Most subradiant bound photon pairs from chirality-mediated dispersion softening

Not scheduled
20m

Description

In the two-excitation sector of waveguide QED, the collective emission from subwavelength atom arrays universally hosts two distinct classes of subradiant eigenstates: free-Fermion states (FSs) and bound photon pairs (bound states, BSs). FSs emerge from the quadratic band extrema of the single-excitation polaritonic dispersion, displaying a universal $N^{-3}$ decay rate scaling with respect to the atom number $N$; BSs are subradiant bound atomic excitations that reside within the bandgaps of the scattering continuum. In conventional non-chiral systems, FSs are typically the longest-lived two-excitation states. However, the competition between FSs and BSs in dictating the most subradiant states in chiral waveguide QED, as well as a rigorous analytical derivation for the scaling of BS decay rates, remain largely unexplored.

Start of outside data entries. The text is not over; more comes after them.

Calculated properties

Calculations on tetragonal AsMgPt₅ (space group P4/mmm) (structure optimized with r2SCAN) with HSE06 + Boltzmann transport with a constant mean free path (remark: the same calculation in r2SCAN missed its lab check) yield an ordinary weak-field Hall coefficient at 295 K (negative if electron-like) (field along a) of 4.39 ×10⁻¹⁰ m³/C, an ordinary weak-field Hall coefficient at 295 K (negative if electron-like) (field along c) of 2.73 ×10⁻¹⁰ m³/C and an ordinary weak-field Hall coefficient at 295 K (negative if electron-like) (averaged over directions) of 3.83 ×10⁻¹⁰ m³/C.
With PBEsol, we obtain for vacancy-compensated Co-doped ZrO₂ in the antipolar Pbca structure, 3.12% Co on cation sites, 1.56% V_O on O sites (unstressed, disorder represented by a single Zr₃₁CoO₆₃ quasirandom cell) (remark: not checked against measurements) a shortest edge of the pseudocubic cell of 5.018 Å, a middle edge of the pseudocubic cell of 5.079 Å and a longest edge of the pseudocubic cell of 5.240 Å.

DFT results

- hexagonal YLuO3 [P63/mmc]: PBE computed direct band gap 3.167 eV
- rhombohedral HgZnS2 [R3m]: HSE06 computed direct band gap 1.161 eV
- rhombohedral Ge3Hf3N8 [R3]: GLLB-SC computed direct band gap 2.449 eV
- tetragonal SnSiC2 [P-4m2], (100) in-plane biaxial strain of +1%, no out-of-plane cell relaxation: HSE06@PBE computed direct band gap 2.777 eV
- monoclinic Cd2V2O7 [C2/m]: HSE06 computed direct band gap 4.189 eV
- orthorhombic Ba2TiPbO6 [Amm2], (001) in-plane biaxial strain of +1.5%, no out-of-plane cell relaxation: LAK computed direct band gap 1.288 eV
- double perovskite Cs2NaScCl6 [Fm-3m]: HSE06 computed direct band gap 5.647 eV
- rhombohedral ScAl3O6 [R3]: LAK computed direct band gap 6.096 eV
- rhombohedral Al5PAs4 [R3m]: PBE computed direct band gap 1.884 eV
- monoclinic BaCaMg4As4 [P2/m]: HSE06@PBE computed direct band gap 1.819 eV
- trigonal GaAlSb2 [P3m1]: PBE0 computed direct band gap 1.258 eV
- rhombohedral MgZnHfSnO6 [R3], under uniaxial strain of +2.4% in the [0001] direction, other dimensions fixed: LDA computed direct band gap 3.083 eV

{"compound": "the gas-phase dissociative electron attachment e⁻ + TiCp2Me → TiCpMe + Cp⁻", "method": "B2GP-PLYP-D3(BJ)//ωB97X-D3(BJ)", "remark": "not checked against measurements", "thermodynamic threshold energy at 0 K [eV]": 2.28}
{"compound": "gaseous C2H4", "system": "name: ethylene", "method": "ωB97M-V//ωB97X-D3(BJ)", "vertical ionisation energy (VIE) [eV]": 10.53, "adiabatic ionization potential [eV]": 10.23}
{"compound": "gas-phase dissociative ionization e⁻ + InMeF(dmp) → InMe(dmp) + F⁺ + 2 e⁻", "system": "dmp: 3-dimethylaminopropyl", "method": "B2GP-PLYP-D3(BJ)//ωB97X-D3(BJ)", "remark": "not checked against measurements", "thermodynamic threshold energy at 0 K [eV]": 22.82}
{"compound": "the gas-phase reaction Hf(CH3)2Cp2 + cyclo[OSiH2OSiH2OSiH2] → Hf(OSiH2OSiH2OSiH2CH3)(CH3)Cp2", "system": "second reactant: a molecular model of a siloxane ring of three Si; surface modeled: silica", "method": "ωB97M-V//ωB97X-D3(BJ)", "remark": "not checked against measurements", "heat of reaction ΔH at 298 K [kJ mol⁻¹]": -109.2, "reaction Gibbs energy Δ_rG at 100 °C and 1 bar [kJ mol⁻¹]": -46.5, "reaction Gibbs energy Δ_rG at 200 °C and 1 bar [kJ mol⁻¹]": -28.0, "reaction Gibbs energy Δ_rG at 300 °C and 1 bar [kJ mol⁻¹]": -9.5, "reaction Gibbs energy Δ_rG at 400 °C and 1 bar [kJ mol⁻¹]": 9.2}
Q: What does optB86b-vdW give for the Pt₂SnBi (112̄0) surface (space group P6̄m2, no. 187) (film 6.4 angstroms in thickness) (remark: doubtful: it includes the strain energy of another functional's geometry)?
A: The surface energy is 1.1 J/m2.

Task: estimate the r²SCAN result for Na₅HCl₄ (space group I4/mmm, no. 139).
Answer: volume 21 Å³/atom

Q: What does HISS give for Ti₂Cu₂Al₁₁Ga (space group P1, no. 1) (widely separated impurity pair)?
A: The density of states within about 0.4 eV of the Fermi level is 0.226 states/eV per atom.

Q: What does r²SCAN+D3(BJ)-ATM give for the BaI₄ (100) surface (space group P1̄, no. 2) (film 23.0 angstroms in thickness) (remark: doubtful: it includes the strain energy of another functional's geometry)?
A: The surface energy is 0.2 J/m2.

Task: estimate the GGA-PBEsol result for SrPbZr₂Se₆ (space group Pmn2₁, no. 31).
Answer: energy of formation -1.3 eV/atom

Task: estimate the r²SCAN+D3(BJ) result for Ir₄SeO₇ (space group R3̄, no. 148) (two dopants in close proximity).
Answer: density of states within about 0.4 eV of the Fermi level 0.576 states/eV per atom

Task: estimate the r²SCAN result for the Cs₂PdTe₂ (010) surface (space group Immm, no. 71) (film 12.3 angstroms in thickness).
Answer: surface energy 0.4 J/m2

Q: What does GGA-PBEsol give for IrCo₃Ni (space group Cm, no. 8)?
A: The net moment is 1.2 μB/atom.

formula	symmetry	functional	formation energy [eV per atom]
Mg3Ag2In	P4/mmm	r2SCAN	-0.2
NiBrCl2	P-1	r2SCAN+U+rVV10	-0.7
NbWFe4	P-3m1	r2SCAN	0.1
PtSn5	I4/mcm	r2SCAN	0.0
KTl4Cl5	Immm	r2SCAN+rVV10	-1.4
CaLa2Au	P4mm	r2SCAN	-0.4
Cr2CoRh	I4/mmm	r2SCAN	0.0
Dy4O4(BO3)Cl	P21/c	r2SCAN	-3.6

DFT results

r2SCAN with HSE06 band edges gives TiNi2Ga on GaSb(001) (remark: this method failed its lab check) an electron Schottky barrier of 0.38 eV and a hole Schottky barrier of 0.16 eV. r2SCAN with hybrid band edges gives amorphous Al2Be2O5 on monolayer MoS2 (remark: a learned potential made the glass; this method failed its lab check) a CBO (Al₂Be₂O₅ − MoS₂) of 2.913 eV and a VBO (MoS₂ − Al₂Be₂O₅) of 2.667 eV. r2SCAN with HSE06 band edges predicts that Ta5Si3 on Si(111), with segregated Er (remark: this method failed its lab check; 4f levels left out) has an electron Schottky barrier of 0.16 eV and a hole Schottky barrier of 0.96 eV. r2SCAN with HSE06 band edges predicts that the O-terminated diamond(001)/ZrC interface (remark: this method failed its lab check) has an electron Schottky barrier of 2.94 eV and a hole Schottky barrier of 2.36 eV. r2SCAN+rVV10 with HSE06 band edges predicts that Fm-3m ErAs(100) on F-43m ScAuSn(100) (remark: this method failed a lab check: a barrier's change between two metals on one substrate; 4f levels left out) has an electron Schottky barrier of 0.33 eV and a hole Schottky barrier of -0.17 eV. r2SCAN+rVV10 with HSE06 band edges predicts that the ScN(001)/Ir(111) interface has an electron Schottky barrier of 0.08 eV. r2SCAN+rVV10 with HSE06 band edges gives the 4H-structured SiC(101̄0)/Ag(111) interface an electron Schottky barrier of 1.78 eV. Experimentally, Ag on SiC (6H) has a Schottky barrier for electrons of 1.1 eV ((000-1) face, n-type, C-face, as-deposited contact). r2SCAN with HSE06 band edges predicts that TiPdGe on Ga2AsP(001) (remark: this method failed its lab check) has an electron Schottky barrier of 0.90 eV and a hole Schottky barrier of 0.91 eV.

With mBEEF, we obtain for barium triselenide in C2/m a volume per atom of 30.3 A^3/atom. In the lab, BaSe3 (P-421m) shows a volume of 28.15 Å³/atom (diffraction).
With PET-OMat-S (machine-learned potential), we obtain for AuAlS2 in I4/mcm a volume per atom of 19.8 A^3/atom.
Calculations on Cs2KMoF6 in Fm-3m with Hartree-Fock yield a volume per atom of 21.2 A^3/atom.
With DFT-r2SCAN, we obtain for Sr4SeS5 in Cm a volume per atom of 26.4 A^3/atom.
Calculations on SrAuAs in Cmcm with DFT-PBEsol yield a volume per atom of 24.0 A^3/atom.
Calculations on Nb3Rh in Pm-3n (uniaxial [110] strain of -0.5%) with r²SCAN+SOC yield a volume per atom of 17.0 A^3/atom. When unstrained Nb3Rh (Pm-3n) is measured, the volume is 16.73 Å³/atom (diffraction).
Calculations on SrCaBi4O8 in Cm with DFT (LDA) yield a volume per atom of 16.2 A^3/atom.
With HISS, we obtain for Mn4S3Se in Cm (remark: not the ground state) a volume per atom of 23.8 A^3/atom.
Calculations on HfTaNb in Imma with DFT-r2SCAN yield a volume per atom of 19.8 A^3/atom.
Calculations on MgHfPt2 in Fm-3m with DFT-HSE06 yield a volume per atom of 16.9 A^3/atom.
Calculations on PdFe8 in I4/mmm with PET-OMat-S (machine-learned potential) yield a volume per atom of 12.2 A^3/atom.
With DFT-HSE06, we obtain for SrAg2GaIn in Imm2 a volume per atom of 24.2 A^3/atom.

First-principles data

1. ZnHgCd2Te4 (Pmm2): PBEsol transverse elastic wave velocity in the polycrystal 1.580 km s⁻¹, Debye temperature Θ_D from the average sound velocity 165.4 K
2. Pt5PdAg2 (Amm2): PET-OMAD-S (machine-learned potential) transverse elastic wave velocity in the polycrystal 1.805 km s⁻¹, Debye temperature Θ_D from the average sound velocity 244.2 K
3. Ti3SnO8 (C222): PET-OMAD-S (machine-learned potential) transverse elastic wave velocity in the polycrystal 3.176 km s⁻¹, Debye temperature Θ_D from the average sound velocity 466.3 K
4. NbZnLaSrO6 (P1): HSE06 (remark: doubtful) transverse elastic wave velocity in the polycrystal 3.145 km s⁻¹, Debye temperature Θ_D from the average sound velocity 448.7 K
5. CoV2 (Fmmm): PBEsol transverse elastic wave velocity in the polycrystal 3.036 km s⁻¹, Debye temperature Θ_D from the average sound velocity 446.7 K
6. AgAuNi10 (C2/m): EAM (force field) transverse elastic wave velocity in the polycrystal 2.348 km s⁻¹, Debye temperature Θ_D from the average sound velocity 342.3 K
7. Mg4SnZnO6 (C2/m): PBEsol transverse elastic wave velocity in the polycrystal 3.057 km s⁻¹, Debye temperature Θ_D from the average sound velocity 465.5 K
8. ZnCd3S3Te (Pm): PBEsol transverse elastic wave velocity in the polycrystal 1.905 km s⁻¹, Debye temperature Θ_D from the average sound velocity 217.1 K
9. GeSi4C5 (I-4): r2SCAN transverse elastic wave velocity in the polycrystal 7.139 km s⁻¹, Debye temperature Θ_D from the average sound velocity 1063 K
10. RuNi2Nb2Ti (I4/mmm): PBEsol transverse elastic wave velocity in the polycrystal 2.747 km s⁻¹, Debye temperature Θ_D from the average sound velocity 381.5 K
11. Cs2AuInH6 (Cm): HSE06 transverse elastic wave velocity in the polycrystal 0.916 km s⁻¹, Debye temperature Θ_D from the average sound velocity 106.6 K
12. Mg3HfTi2Zr3Pd3 (Cmm2): PET-OMat-S (machine-learned potential) transverse elastic wave velocity in the polycrystal 2.174 km s⁻¹, Debye temperature Θ_D from the average sound velocity 269.7 K
13. TlK2CsCl4 (P2/m): PBEsol transverse elastic wave velocity in the polycrystal 1.555 km s⁻¹, Debye temperature Θ_D from the average sound velocity 160.8 K
14. ZnAlRu3Ta (I4/mmm): MACE-MPA-0 (machine-learned potential) transverse elastic wave velocity in the polycrystal 3.074 km s⁻¹, Debye temperature Θ_D from the average sound velocity 417.5 K
15. Be3Mg2S4Se (Imm2): PBEsol transverse elastic wave velocity in the polycrystal 3.525 km s⁻¹, Debye temperature Θ_D from the average sound velocity 449.8 K
16. Sc2InAlGa2N6 (Pm): PBEsol transverse elastic wave velocity in the polycrystal 4.471 km s⁻¹, Debye temperature Θ_D from the average sound velocity 678.8 K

First-principles data

## Ga3PAs2 [Cm], +2.4% uniaxial strain along [001]
SevenNet-l3i5 (machine-learned potential) results
average volume per atom: 23 Å3/atom

## B2 RuTi, at 3 GPa
PET-OMat-S (machine-learned potential) results
average volume per atom: 14 Å3/atom
experiment: RuTi (Pm-3m) at ambient pressure: volume = 14.42 Å³/atom (diffraction)

## Mg2ZnO3 [P3m1], -1.6% biaxial strain in the (0001) plane
PET-OMat-S (machine-learned potential) results
average volume per atom: 12 Å3/atom

## Cu4Ag2GaSn [Amm2], +2% biaxial strain in the (010) plane
PBEsol results
average volume per atom: 15 Å3/atom

## ordered Sn0.1Si0.4Ge0.5 [Cm]
SevenNet-l3i5 (machine-learned potential) results
average volume per atom: 23 Å3/atom

## wurtzite cadmium oxide [P6_3mc]
PBEsol results
average volume per atom: 16 Å3/atom
experiment: CdO (Fm-3m): volume = 12.94 Å³/atom (diffraction)

## WMo3N2 [Imm2], +3% biaxial strain in the (001) plane
PBEsol results
average volume per atom: 12 Å3/atom

## ordered WTaSi1.5Ge0.5 [Pmm2]
BLYP results
remark: doubtful: it relaxed to a cell whose proportions differ from the given one's by over 8%
average volume per atom: 17 Å3/atom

Formula, Case, Method, Remark, Result
hydrogenated amorphous silicon carbon nitride (SiCN:H) with 39 at.% H (model composition Si36N22C28H54), "reaction Si-CH3 + HF → Si-F + CH4 of one molecule with one Si-CH3 bond, attack on Si bonded to 2 N and 2 C, cleaving one 1.87 Å bond to C that carries 3 H and 1 Si, at 110°, 111° and 113° to that bond, site chosen for low TS energy", PBE0-D3(BJ) on r2SCAN+rVV10 geometries, not checked against measurements; the glass is a bond-switching model, energy of the pre-reaction complex relative to the gas-phase molecule and the bare glass -0.66 eV
biaxially strained (−1.5%) clean Si(001)-(2×1), "reaction In (second layer) + Si (top layer) → In (top layer) + Si (second layer) (direct exchange between the top two layers; the two bonded atoms swap places directly, with no adatom or vacancy to help), 2.29 nm² simulation cell", rev-vdW-DF2//r2SCAN+rVV10, not checked against measurements; the surface rearranged as it relaxed, energy barrier 0.61 eV
Σ9 (5 5 11)/(1 1 13)[1-10] asymmetric tilt grain boundary in diamond-cubic Si, -, HSE06 hybrid DFT, "from thin grains and few k-points, so it can be tenths of an eV off; a lower structure may exist", calculated energy gap Eg 1.26 eV; highest occupied eigenvalue relative to the bulk VBM -0.07 eV; lowest unoccupied level measured from the bulk CBM 0.08 eV
"thermal ALD of NiAl on Al/Ni-terminated NiAl(110) from Ni(tmeda)Cl2, then AlH(CH3)2", "doses: 10 Pa for 2 s then 100 Pa for 10 s, with 5 s purges, tmeda: tetramethylethylenediamine", a mean-field microkinetic model on optB88-vdW//rev-vdW-DF2 (worse than guessing on published processes), "this model missed its lab check; the model has no sink for the precursor's carbon, so any that stays limits growth; saturation is unsure, as dense layers rebuild the surface; the cycles deposit an excess of the co-reactant's metal, with solid AlN favoured; the co-reactant alone keeps depositing its own metal", net Al loading per cycle at T = 300 °C 19 atoms/nm²; net Ni loading per cycle at T = 300 °C 0.043 atoms/nm²
adsorbate-free anatase TiO2(101), "etch step *Ti + *OH + HF(g) → *Ti-F + H2O(g) (HF turning OH into H2O; once the site has reacted with 1 HF), in-plane supercell area: 1.16 nm2", r2SCAN+rVV10, -, "titanium-fluorine distance in the transition-state geometry, for the bond that forms 2.14 Å; oxygen-hydrogen distance in the transition-state geometry, for the bond that forms 1.43 Å; r(F-H) at the TS, bond broken 1.01 Å; O-Ti interatomic distance at the saddle point, shorter of two bonds the reaction breaks 2.08 Å; r‡(O-Ti), longer of two cleaved bonds 2.22 Å; lower-bound estimate of the imaginary harmonic frequency at the transition state 133 cm⁻¹"
(101) surface of α-cristobalite SiO2 with a single-silanol density of 4.9 nm⁻², "surface O atom (bonded to Si, and to Ta of the adsorbate; 0.3 Å below the adsorbate-free surface's top heavy atom) beside the adsorbed product of the step O-TaCl4* + H2O → O-TaCl3(OH)* + HCl (earlier: TaCl5 binds at O-H and loses Cl as HCl), areal coverage of 0.61 per square nanometer", r2SCAN+rVV10, the product may have lower forms, O–Si bond length 1.65 Å; O–Ta(ads) bond length 1.88 Å
C in place of one Ru atom 0.7 Å below the Ru(10-10) surface, C relaxes off the site, RPBE on rescaled rev-vdW-DF2 geometries, the same calculation in rev-vdW-DF2 missed its lab check on pure metals, "reaction energy for C substitution on the Ru site, consuming CH4(g) and producing 2 H2(g) and Ru(s) 3.10 eV; solute segregation energy (zero at the corresponding site 4.6 Å deep, negative where this site is more stable) -1.58 eV"
amorphous In-Ga-Zn oxide (In:Ga:Zn = 5:1:6), "O atom (bonded to 3 In at 2.07 to 2.20 Å), defect-free, quenched sample 2", r2SCAN with semicore states, "such values missed their lab check; a learned potential made the glass; the sign means little, as η is near 1", ¹⁷O NMR quadrupolar coupling parameter C_Q -2.97 MHz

r²SCAN+rVV10 gives Ti2Te2S (space group R-3m, rhombohedral) a shear modulus of 25 GPa and a Young's modulus of 63 GPa. DFT (r2SCAN) predicts that LiLa2O2(AsO4) (space group P-1) has a shear modulus of 46 GPa and a Young's modulus of 120 GPa. r²SCAN+U predicts that Lu3Cu6ScIn2O12 (space group C2/m, monoclinic) has a shear modulus of 39 GPa and a Young's modulus of 107 GPa. r²SCAN+rVV10 gives Ba3Ag2Si2Te8 (space group I-42d, tetragonal) a shear modulus of 14 GPa and a Young's modulus of 36 GPa. r²SCAN+rVV10 gives LuHfIrPtSb2 (space group R3m, rhombohedral) a shear modulus of 68 GPa and a Young's modulus of 177 GPa. DFT (r2SCAN) predicts that CsCuO (space group I4_1/amd, tetragonal) has a shear modulus of 6 GPa and a Young's modulus of 17 GPa. DFT (r2SCAN) predicts that Fe4Co8Ga3Si (space group R-3m, rhombohedral) has a shear modulus of 110 GPa and a Young's modulus of 281 GPa. DFT (r2SCAN) predicts that Re4Os2Ir (space group P63/mmc) has a shear modulus of 233 GPa and a Young's modulus of 585 GPa. r²SCAN+U gives Mg3WO6 (space group R3, rhombohedral) a shear modulus of 85 GPa and a Young's modulus of 216 GPa. DFT (r2SCAN) predicts that Zn3Si2O7 (space group C222_1, orthorhombic) has a shear modulus of 36 GPa and a Young's modulus of 96 GPa. DFT (r2SCAN) predicts that MnPdTe (space group Pnma, orthorhombic) has a shear modulus of 28 GPa and a Young's modulus of 74 GPa. r²SCAN+rVV10 predicts that CaPb4Se5 (space group I4/mmm, tetragonal) has a shear modulus of 30 GPa and a Young's modulus of 77 GPa.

Ag2 Cu3 In1 Sn2 (space group Pm), (100) in-plane biaxial strain of +2% by r²SCAN -> unit cell dimension a 5.263 angstrom, lattice parameter b 4.276 angstrom, unit cell dimension c 6.595 angstrom, crystallographic density Dx 8.581 g/cc, mean nearest-neighbour distance 2.653 angstrom, shortest Cu–neighbor distance in the first coordination shell 2.516 angstrom
CsBi2 (space group Fd-3m) by GGA-PBEsol -> unit cell dimension a 9.639 angstrom, crystallographic density Dx 8.172 g/cc, mean nearest-neighbour distance 3.604 angstrom; vs expt.: a = 9.746 Å (C15)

We address this gap by investigating the subradiant decay rates of BSs in the presence of interaction chirality. We demonstrate that chiral interactions can drive BSs to become the most subradiant two-excitation states across a wide range of lattice spacings. This phenomenon originates from the modulation of BS dispersion by chirality. Specifically, we rigorously prove that the BS decay rate follows the scaling $\Gamma\sim|\alpha_{2}|/N^{3}$ if the BS dispersion is $\mathcal{E}_{K}\approx\alpha_{2}(K-K_\mathrm{ex})^{2}$ near a band extremum $K_\mathrm{ex}$, revealing that by increasing chirality, the BS band curvature $|\alpha_{2}|$ can be suppressed, which is the key to achieving extreme subradiance. Aided by an additional toy model, we clarify the general role of chirality for shaping polaritonic dispersion relations toward subradiance, and for engineering exotic photon-photon correlations in nanophotonic systems. Finally, we show that these subradiant chiral BSs can be prepared in a realistic optical nanofiber interface.